§ **Text under study**:
Reputation: 12264
Just starting to get familiar with GCP dataproc. I've noticed when I use gcloud dataproc jobs submit pyspark
that jobs are submitted with spark.submit.deployMode=client
. Is spark.submit.deployMode=cluster
an option for us?
Upvotes: 3
Views: 4185
Reputation: 151
Found here hidden away in a how-to from Google:
By default, Dataproc runs Spark jobs in client mode, and streams the driver output for viewing as explained, below. However, if the user if the user creates the Dataproc cluster by setting cluster properties to --properties: spark:spark.submit.deployMode=cluster or submits the job in cluster mode by setting job properties to --properties spark.submit.deployMode=cluster, driver output is listed in YARN userlogs, which can be accessed in Logging.
However, it's not entirely clear what the difference is between deploying with the cluster mode and submitting a job in cluster-mode is. I'd have to run an experiment, but I might reckon I see the executor logs get streamed to the console output (gathered with the driver logs) if you launch the cluster in client mode. If you launch it in cluster mode, then only the driver logs are viewable in the job-console. If you deploy a job in cluster mode, then nothing is sent to the job-console and you must fetch the logs from wherever DataProc is dumping the YARN container logs to (again, something that must be configured)
Upvotes: 1
Reputation: 1383
Yes, you can, by specifying --properties spark.submit.deployMode=cluster
. Just note that driver output will be in yarn userlogs (you can access them in Stackdriver Logging from the Console). We run in client mode by default to stream driver output to you.
Upvotes: 8

§ **What you have to do**: List every reputation figure shown in the thread on Dataproc deploy modes, in order of appearance.

§ **Provided material**:
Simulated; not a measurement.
{"formula": "NaSr3TaO6", "space_group": "R-3c", "property": "Bader charges", "method": {"name": "r²SCAN, with Bader's analysis of the density", "program": "our DFT code", "known_error": "In our tests on over 100 crystals, our DFT code's and VASP's mean charges of an element differed by 0.01 e in the median, and by about 0.3 e at most, in perchlorates, where our DFT code's match a calculation with all the electrons."}, "notes": ["A Bader charge is not an oxidation state: in a salt it's usually smaller, and in an alloy it also counts how the atoms share the space.", "Our own script averages the atoms' charges, and gives any maximum of the density on a bond between two like atoms of a non-metal or metalloid to those atoms.", "The values leave out spin–orbit coupling.", "The remaining notes are on the crystal's structure and ground state.", "In a wide-gap oxide of Ti, V, Nb, Ta, Mo or W, the gap in r²SCAN is typically 0 to 15% below the measured edge of absorption, by our tests."], "structure": {"cell": {"a": 9.789, "c": 11.582}, "sites": [["Na", "6a", 0, 0, 0.25], ["Sr", "18e", 0.3509, 0, 0.25], ["Ta", "6b", 0, 0, 0], ["O", "36f", 0.0257, 0.1789, 0.4006]], "relaxed_in": "r²SCAN", "starting_structure": "a calculated one from the Materials Project"}, "values": {"mean_charges_e": {"Na": 0.86, "Sr": 1.59, "Ta": 2.92, "O": -1.43}, "mean_basin_volumes_Å3": {"Na": 8.1, "Sr": 16.9, "Ta": 8.8, "O": 15.4}}, "ground_state": {"method": "r²SCAN", "program": "our DFT code", "energy_above_hull_meV_per_atom": 0, "magnetic_order": "none"}, "run_times": {"this_property": ["Our DFT code, r²SCAN single point with Bader charges (22 atoms, 128 k-points): 28 s on 4 vCPUs (AMD EPYC)."]}}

§ **Your solution**: 12264, 151, 1383